Stonington officials stood by while historical buildings were bulldozed
The demolition of the popular John's Mystic River Tavern in September got a lot of attention, owing to the public remorse of the café's clientele, which was loyal to the bitter end.
Less noticed but no less disruptive was the demolition of two houses nearby, 1 and 3 Haley St., on a quiet residential street in the heart of the downtown Mystic Bridge historic district, which is on the National Register of Historic Places.
The loss is still very painful for Bill Scheer of 4 Haley St., who watched helplessly — after his and his neighbor's pleas to town officials to at least delay the destruction were ignored — as a big machine clawed down one of the buildings, a 19th century hotel from the town's seafaring days. The furniture of the last tenants was still inside as the building was reduced to rubble.
The perpetrators, a family from Fairfield County that owns the adjacent Whaler's Inn, previously had shown Scheer, a blacksmith interpreter at Mystic Seaport Museum, and other neighbors drawings depicting a new restaurant building where John's had stood and a parking lot across the lots then occupied by houses at 1 and 3 Haley St.
Scheer, who has lived in the same 19th century house since 1975, now looks across the street to a vacant lot and, beyond, the interior parking lot and hotel rooms of the Whaler's Inn, lit brightly at night. He is bracing for a new zoning fight with the town to stop the owners from permanently installing a parking lot for their commercial business on his residential street.
How could this happen in Stonington? Even in New London, with all its problems and challenges, historically minded citizens used the city bureaucracy to whistle in the attorney general, who went to court this year to stop the demolition of two historical downtown buildings.
As I looked into the demolition crusade by the Whaler's Inn, talking to historic preservation advocates, I discovered this is part of a larger pattern of what seems to be willful neglect in Stonington officialdom when it comes to protecting historical assets that come under the pressure of development.
Mystic architect James Gibbs, who lives in a 19th century home a short walk from Haley Street, said he has tried to intervene three different times in recent years when the town has allowed historical buildings to be torn down.
"How do you bring back a neighborhood you've destroyed?" Gibbs said about the demolitions on Haley Street.
Stonington First Selectman Rob Simmons did not return a phone message I left Thursday asking about the demolitions.
Building Official Lawrence Stannard, who signed the fateful demolition permit, also did not return phone calls.

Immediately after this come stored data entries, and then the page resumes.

ML-r²SCAN predicts that MgRhFeSn (space group F-43m) has an imaginary part of the interband dielectric function at 1.5 eV of 25.8.

ML-r²SCAN+rVV10 gives MgScCo5Pt3 (space group P6_3mc) a J_s of 0.742 T.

compound & space group & system & method & remark & result \\
\hline
amorphous Te0.81Ba0.14Ag0.05 & - & - & ML-r2SCAN with HSE06's shift & a learned potential made the glass; this method failed a lab check & estimated optical band gap (Tauc) 0.72 eV \\
TiAl (101)/Li3PO4 (110) interface & - & - & ML-r2SCAN+rVV10 with HSE06 band edges & - & electron injection barrier 3.83 eV \\
tetragonal BiOCl (001) deposited on monoclinic La2Si2O7 (011) & - & - & ML-r2SCAN+rVV10 & this method failed a lab check & work of separation 0.29 J/m² \\
trigonal Al2PrSi2 & P-3m1 & - & ML-r2SCAN meta-GGA & - & resistivity ρ at 300 K 17.2 μΩ cm \\
MgBiO(CO3) & Pnma & - & ML-GW (G0W0@r2SCAN) & - & estimated VBM–CBM gap 4.48 eV \\
orthorhombic InSCl & Pnma & - & ML-HSE06 hybrid DFT & - & electronic contribution to the dielectric constant 4.41 \\
GaOF & Pmmn & - & ML-r2SCAN+U+rVV10 & - & valence-band hole effective mass 1.79 m_0 \\
interface of InAs with In0.5Al0.0625Ga0.4375As grown on InP(001) & - & - & ML-HSE06 + spin-orbit coupling & this method failed a lab check & VBO (InAs − In0.5Al0.0625Ga0.4375As) 0.17 eV \\
triclinic In2ZnSi5S12 & P1 & - & ML-r2SCAN meta-GGA & - & modulus of rigidity (G) 15.3 GPa \\
Ir on top of ZnO (0001) & - & - & ML-r2SCAN meta-GGA & - & energy per unit interface area 2.38 J/m² \\
orthorhombic CoReY & Imma & (001) face & ML-r2SCAN meta-GGA & - & surface energy σ 2.04 J/m² \\
trigonal TaPbSbS6 & P312 & - & ML-r2SCAN meta-GGA & - & ΔH_f -0.63 eV/atom \\
Rh (001)/ZrC (001) interface & - & - & ML-r2SCAN+rVV10 & this method failed a lab check & work of separation 3.77 J/m² \\
Be impurity in Al at T = 400 K & - & - & ML-r2SCAN meta-GGA & - & segregation free energy at grain boundaries (ΔF_seg) -0.39 eV \\
cubic Fe (100) deposited on fcc Au (110), coincidence cell 3 & - & - & ML-r2SCAN+rVV10 & this method failed a lab check & work of separation 3.22 J/m² \\
single-layer HfS2/Nb (110) & - & - & ML-r2SCAN+rVV10 with HSE06 band edges & this method failed a lab check & electron injection barrier 0.44 eV \\
monoclinic Ca3NaSi2N5 & C2/c & (001) face & ML-r2SCAN meta-GGA & - & surface energy σ 1.29 J/m² \\
trigonal lead(II) metasilicate (PbSiO3) & P-3 & - & ML-r2SCAN meta-GGA & - & clamped-ion permittivity ε_∞ computed with the r2SCAN functional 3.72 \\
orthorhombic Co3ErSi2 & Imma & - & ML-r2SCAN meta-GGA & - & K_0 187 GPa \\
triclinic MoWCu2O8 & P1 & - & ML-r2SCAN meta-GGA & - & modulus of rigidity (G) 48.6 GPa \\
AgCoOsO4 & P-1 & - & ML-r2SCAN+U & - & estimated VBM–CBM gap 0.46 eV \\
Sb3AsTe6 & Cm & Si on As's site & an ML model of the study of a defect (r2SCAN, against HSE06's band edges) & further charges may be stable & defect formation energy at mid-gap under the most favorable growth conditions 0.77 eV \\
Ba3Na3B12H19 & P212121 & - & ML-r2SCAN meta-GGA & - & electronic contribution to the dielectric constant 3.16 \\
rhombohedral As8Se3 & R-3m & (0001) face & ML-r2SCAN+rVV10 & - & electron work function 4.65 eV \\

| Formula | Space group | Case | Theory | Remark | Result |
|---|---|---|---|---|---|
| Sr$_{4}$BHOsN$_{6}$ | Pnma, #62 | - | ML-DFT-r2SCAN | - | hole effective mass m$_{h}$* 3.6 m0 |
| Tl2PbSnCl6 | P21/c | Pb vacancy | ML-r2SCAN+rVV10 with HSE06 band edges | further charges may be stable | trap level E$_{t}$ − E$_{v}$ (0/-) 0.38 eV |
| Ca$_{3}$La$_{4}$Hf$_{2}$Si$_{4}$N$_{7}$ | F$\bar{4}$3m, #216 | (331) facet | ML-DFT-r2SCAN | - | work function 2.64 eV |
| intermetallic Fe$_{4}$RhAl | F$\bar{4}$3m, #216 | V$_\text{Al}^{0}$ center, Al-rich regime | ML-DFT-r2SCAN | - | defect formation enthalpy ΔH$_{f}$ 2.87 eV |
| 4H-SiC (0001) with a VP$_{4}$ overlayer | - | - | ML-r2SCAN with HSE06 band edges | this method failed a lab check | n-type Schottky barrier height 0.68 eV |
| In2AlCrSe6 | C2/c | (22-1) surface | ML-DFT-r2SCAN | - | surface energy σ 0.40 J/m2 |
| Sm5Ag6Pd2Rh4 | P-43m | (111) surface | ML-RPBE | - | surface energy σ 0.93 J/m2 |
| antifluorite sodium oxide | - | (100) facet, from the bulk band edges | ML-DFT-HSE06 | - | ionisation energy 3.52 eV |
| lanthanum copper silver silicide La$_{2}$CuAgSi$_{2}$ | P$\bar{6}$m2, #187 | - | ML-DFT-r2SCAN | - | shear modulus G 45.8 GPa |
| As$_{3}$IrAu$_{2}$O$_{12}$ | Imm2, #44 | - | ML-DFT-r2SCAN | - | bulk modulus K 64 GPa |
| MgGaVO₄ | P4₁ | - | ML-r2SCAN+U | - | estimated E$_{g}$ 1.55 eV |
| intermetallic Pt$_{2}$Zn$_{3}$ | P$\bar{3}$m1, #164 | (01$\bar{1}$1) facet | an ML model of the study of adsorption in HSE06+D4 (starting from r2SCAN's structures) | - | HSE06-D4 adsorption energy of CO -1.36 eV |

interface between YGa and Ga<sub>2</sub>AsP(001)
functional: ML-r2SCAN with HSE06 band edges
remark: this method failed a lab check
barrier height Φ<sub>Bn</sub>: 0.80 eV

ML-r2SCAN predicts that MnFeMoPt (Cmcm) has an imaginary relative permittivity (2nk) at 633 nm of 33.6.
ML-r2SCAN gives La2Zn4Ga3Sn (P-4m2) an imaginary relative permittivity (2nk) at 633 nm of 27.2.
ML-r2SCAN gives Mg4AlP (P4/mcc) an imaginary relative permittivity (2nk) at 633 nm of 24.2.
ML-r2SCAN predicts that V4Zn2Cr6Mo6Au5 (R-3m) has an imaginary relative permittivity (2nk) at 633 nm of 30.8.
ML-r2SCAN predicts that CeRu3Si2 (P6/mmm) has an imaginary relative permittivity (2nk) at 633 nm of 20.6.
ML-r2SCAN predicts that Sc12Cd2In6AuO12 (I-42m) has an imaginary relative permittivity (2nk) at 633 nm of 11.2.
ML-r2SCAN+rVV10 gives Ba4Zn3Sb8 (P-4m2) an imaginary relative permittivity (2nk) at 633 nm of 4.0.
ML-r2SCAN predicts that Ni2IrRu5 (Cmmm) has an imaginary relative permittivity (2nk) at 633 nm of 42.5.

Machine-learning estimates for possibly hypothetical materials (not calculations)

When calcium thallium fluoride (CaTlF5) (No. 14) is calculated with ML-r2SCAN shifted to the HSE06 gap, the onset of direct absorption at 1 per μm is 5.3 eV.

Neural-network predictions for materials that may not exist (not calculations).

According to ML-r²SCAN, the neutral Ru vacancy in trigonal Ru8Cu [No. 164] (μ_Ru at the Ru-rich limit) has a variation of the total magnetic moment of -0.01 μ_B.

Predictions of a model fitted to DFT for possibly hypothetical materials (not calculations).

## HfTiZn2Co21SnC7 in P-4m2
ML-r2SCAN meta-GGA results
reflectivity at 450 nm: 49 %

## Pd2ZnSeS2 in Cmc21
ML-r²SCAN+rVV10 and r²SCAN results
longitudinal piezoelectric g constant maximised over direction: 43 mV m/N

## La6Zn23 in Fm-3m
ML-r2SCAN meta-GGA results
reflectance dip wavelength: 559 nm

## Al4AuMg3Ba2 in P-4m2
ML-r2SCAN meta-GGA results
absorption cross section per particle volume (C_abs/V) for a small sphere immersed in water, 700 to 1350 nm: 7.0 μm²/μm³

## Ba5Mg5O14 in Ama2
ML-r²SCAN+U results
electron effective mass along c: 1.6 m_e

## TeP5 in C2
ML-r²SCAN + SOC results
r²SCAN bandgap including SOC: 1.0 eV

## Ga2ScMgLa5 in P4/mmm
ML-r2SCAN meta-GGA results
reflectivity at 633 nm: 62 %

## Cd2Ru3O8 in C2/m
ML-r²SCAN shifted to the HSE06 gap results
Δn at 589 nm: 1.0

## PtBa2O3 in Immm
ML-r²SCAN shifted to the HSE06 gap results
real part of the refractive index for E ∥ c at 589 nm: 2.3

## BrF5 in C2/m
ML-HSE06 hybrid DFT results
predicted smallest direct gap: 5.1 eV

## Pd6KAs4 in P-6m2
ML-r2SCAN meta-GGA results
reflectivity at 450 nm: 43 %

## Bi2S2Se in R-3m
ML-r²SCAN+rVV10 and r²SCAN results
hole polaron effective mass: 0.6 m_e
Neural-network predictions for known or invented materials (not first-principles results)

ML-r2SCAN gives HfGaAlSc (I4̄m2) a predicted band gap of 0.0 eV.

ML-r2SCAN gives Ag4(SeO4)I2 (Pna21) a predicted band gap of 1.4 eV.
ML-r2SCAN, quasi-harmonic to first order gives PdPt (P4/mmm) a r²SCAN orientation-averaged coefficient of linear thermal expansion at 300 K of 11.4 ppm/K.
ML-DFT-HSE06 predicts that the Li_U defect in C6H8O6U (P-1) (remark: further charges may be stable) has an acceptor level (-/0) above Ev of 2.18 eV.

Approximate values from a learned model for possibly hypothetical materials

Calculations on triclinic C<sub>40</sub>H<sub>24</sub>F<sub>4</sub>N<sub>2</sub>O<sub>8</sub>Tc<sub>2</sub> [P-1, #2] with ML-HSE06 yield an estimated E<sub>g</sub>^SOC of 3.1 eV.
Calculations on trigonal Y<sub>8</sub>Hf<sub>2</sub>Zn<sub>5</sub>Pd<sub>2</sub>Au<sub>12</sub> [P-3m1, #164] with ML-r²SCAN yield an estimated E<sub>g</sub>^SOC of 0.0 eV.
Calculations on monoclinic SrLi<sub>2</sub>ThSi<sub>4</sub>Te<sub>4</sub>Se<sub>9</sub> [P2<sub>1</sub>/c, #14] with ML-HSE06 yield an estimated E<sub>g</sub>^SOC of 1.8 eV.
With ML-r²SCAN, we obtain for tetragonal ScHfPt<sub>4</sub>Ge<sub>2</sub> [I-4m2, #119] an estimated E<sub>g</sub>^SOC of 0.0 eV.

Machine-learning estimates:

We ran ML-r²SCAN on SrSF₆ (space group C2/m) and found that its electron effective mass is 2.13 electron masses.
When monolayer InSe on Cu(111) is calculated with ML-r2SCAN+rVV10, the unrelaxed work of separation is 0.76 J/m².
We ran ML-r²SCAN on Sr(AgF₄)₃ (space group P6₃/m) (remark: without LO-TO splitting) and found that its highest zone-center phonon is 580 cm⁻¹.
When Y2AlF9 (space group P-3m1) is calculated with ML-HSE, the electronic permittivity is 1.89.
We ran ML-r2SCAN+rVV10 on Cu₃NbSe₄(110) on InTaO₄(010) (remark: this method failed a lab check) and found that its work of separation is 0.74 J/m².
When CuSb2Te6Au (space group P2/m) is calculated with ML-r²SCAN, the phonon-limited resistivity at 300 K is 83 μΩ cm.
We ran ML-r²SCAN on crystalline TiWC₂/a-ZrO₂ (remark: a learned potential made the glass; this method failed a lab check) and found that its effective work function is 4.11 eV.
We ran ML-r2SCAN+rVV10 on a-S₀.₄₉Sb₀.₃₁Te₀.₂ (remark: a learned potential made the glass) and found that its density is 4.49 g/cm³.
We ran ML-r2SCAN+rVV10 on a-B₀.₅₃Ti₀.₄₇O₁.₇₃ (remark: a learned potential made the glass) and found that its formation energy is -2.87 eV/atom.
We ran ML-HSE on Ba₃CSb₂O₆ (space group Fmm2) and found that its predicted band gap is 2.45 eV.
We ran ML-r²SCAN on amorphous W72Si28 (remark: a learned potential made the glass; the modulus is about 15% above a fully relaxed glass's) and found that its Young's modulus is 234 GPa.
We ran ML-r²SCAN on Ba₂Sr₈AgIr (space group Fm3̄m) and found that its formation energy is -0.10 eV per atom.
We ran ML-HSE06 with spin–orbit coupling on InAlAs (31.25% In)/AlP (substrate: GaAs(001)) (remark: this method failed a lab check) and found that its hole barrier from the first layer into the second is 0.67 eV.
When the (101̄) face of CaNiSn (space group P2₁/c) is calculated with an ML model of the study of adsorption in HSE06 (starting from r2SCAN+rVV10's structures), the adsorption energy of CO by HSE06 is -1.82 eV.
We ran ML-r2SCAN and r2SCAN+rVV10 on CsPZnSe3 (space group Cmcm) and found that its static dielectric constant is 13.2.
We ran ML-r2SCAN+rVV10 on KYCu2Br8 (space group P-1) and found that its electron effective mass is 8.7 electron masses.
When the (100) face of Mg₃Si₆As₈ (space group P4₃32) is calculated with ML-r2SCAN+rVV10, the surface energy is 0.81 J/m².
We ran ML-r2SCAN+rVV10 on amorphous Si78Y22 oxide (remark: a learned potential made the glass) and found that its Young's modulus is 72 GPa.
When Zr₃Te (space group Pm3̄n) is calculated with ML-GGA-PBEsol, the shear modulus is 43.4 GPa.
When TiAuP (space group C2/m) is calculated with ML-r2SCAN+rVV10, the predicted band gap is 0.00 eV.
We ran ML-r2SCAN+rVV10 on HfMgTiNb₂Pt (space group P4/nmm) and found that its predicted band gap is 0.00 eV.
We ran ML-r²SCAN on amorphous Se52Sr48 oxynitride with 30% N (remark: a learned potential made the glass) and found that its predicted gap with tail states is 2.50 eV.
We ran an ML model of a learned potential on amorphous As oxynitride with 27% N and found that its density is 3.96 g/cm³.
We ran ML-r2SCAN with HSE06 band edges on a Na_Ba center in BaCO₃ (barium carbonate) (space group Pnma) (remark: further charges may be stable) and found that its transition level above valence band (0/-1) is 1.63 eV.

Stannard actually changed the town's building demolition procedures, removing a rule requiring a 90-day waiting period, on the same day the application to tear down the Haley Street buildings was filed.
You couldn't make this up. A three-month waiting period for demolition that neighbors had relied upon to give them time to muster opposition, was summarily eliminated by the building official without any public notice.
Jason Vincent, Stonington's director of planning, told me Stannard was within his rights to change the demolition procedures waiting period rule because it is not enshrined in any ordinance or law.
Vincent, who didn't seem to be the least bit troubled to think that the character of a historical Mystic street was irreparably damaged, said his department has never worked to create a demolition waiting period with more legal strength because, well, the department is busy with other things.
Scheer and others who have been complaining about the demolition of historical buildings say they get nothing but a deaf ear in Vincent's department. They noted that, at the very least, the Planning and Zoning Commission could have intervened on the Haley demolitions, citing a regulation that allows a "public hearing for permitted uses when (the commission) determines to do so will be in the interest of the public."
I never heard from anyone from the Heidenreich family, which owns the Whaler's Inn, after I left a message at the front desk.
Their attorney, William Sweeney, told me they followed the town's rules, which is true. He also questioned the historic value of the buildings, which you might expect him to argue.
Sweeney said the owners still are working out plans for what will go on the empty lots they have created. He said he could not comment on whether the parking lot on Haley Street included on the design shown to neighbors still is planned.
You would think they might have decided exactly what they plan to do before taking down a historical building and ruining a fine residential street.
One wonders where the borough-centric Stonington Historical Society has been while the preservation-minded in Mystic have grown alarmed at all the demolition.
It looks to me like the government of a town that lets its sewage plant operator pump E. coli into the Mystic River and pays no attention to the lack of zoning and planning protection for its considerable historical assets needs a shakeup.
This is the opinion of David Collins.